When great misfortune befalls his beloved elder brother and then his younger sister, Rasangam is heartbroken. However, the foundations of their ties and resilience as a family run deep, nurtured by the meticulous yet overlooked care of the women. He turns to his faith – surrendering to the will of Allah, devoting himself to religious service and undertaking the Haj – which earns him the respect that had eluded him all his life. But history appears to repeat itself years later with Imran, Rasangam’s dutiful son, whose love is thwarted by political propaganda, throwing up questions about the reality of societal progress.

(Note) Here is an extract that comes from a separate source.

Within PET-MAD-S 1.6 (machine-learned potential), Ti3Si5C8 (P3m1) is found to have a lowest zone-center optical phonon frequency (negative if imaginary) of 68.21 cm^-1, a mean κ_lat (T = 300 K) of 107.6 W m-1 K-1, a 300 K lattice thermal conductivity (LTC) transverse to the c axis of 138.9 W m-1 K-1, a phonon thermal conductivity along the c-axis at 300 K of 44.98 W m-1 K-1 and an average κL at 300 K (isotopically pure) of 120.3 W m-1 K-1.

In this sparkling narrative, celebrated Tamil author Salma grapples with the many forces that shape our faith, family, tradition and the complicated bonds that link us to one another. Brought to life for English readers by award-winning translator Janani Kannan, The Binding is a quiet meditation on how that which tethers the human heart can also fetter it.
Salma is a writer of Tamil poetry and fiction. Based in the small town of Thuvarankurichi, she is recognised as a writer of growing importance in Tamil literature. Her work combines a rare outspokenness about taboo areas of the traditional Tamil women’s experience with a language of compressed intensity and startling metaphoric resonance.
With the film, she thinks that she has truly arrived. Salma the film, through a series of interviews, tries to bring to light the realities that have shaped the poet, of how she would write hiding in the toilet because she could not pick up a pen outside.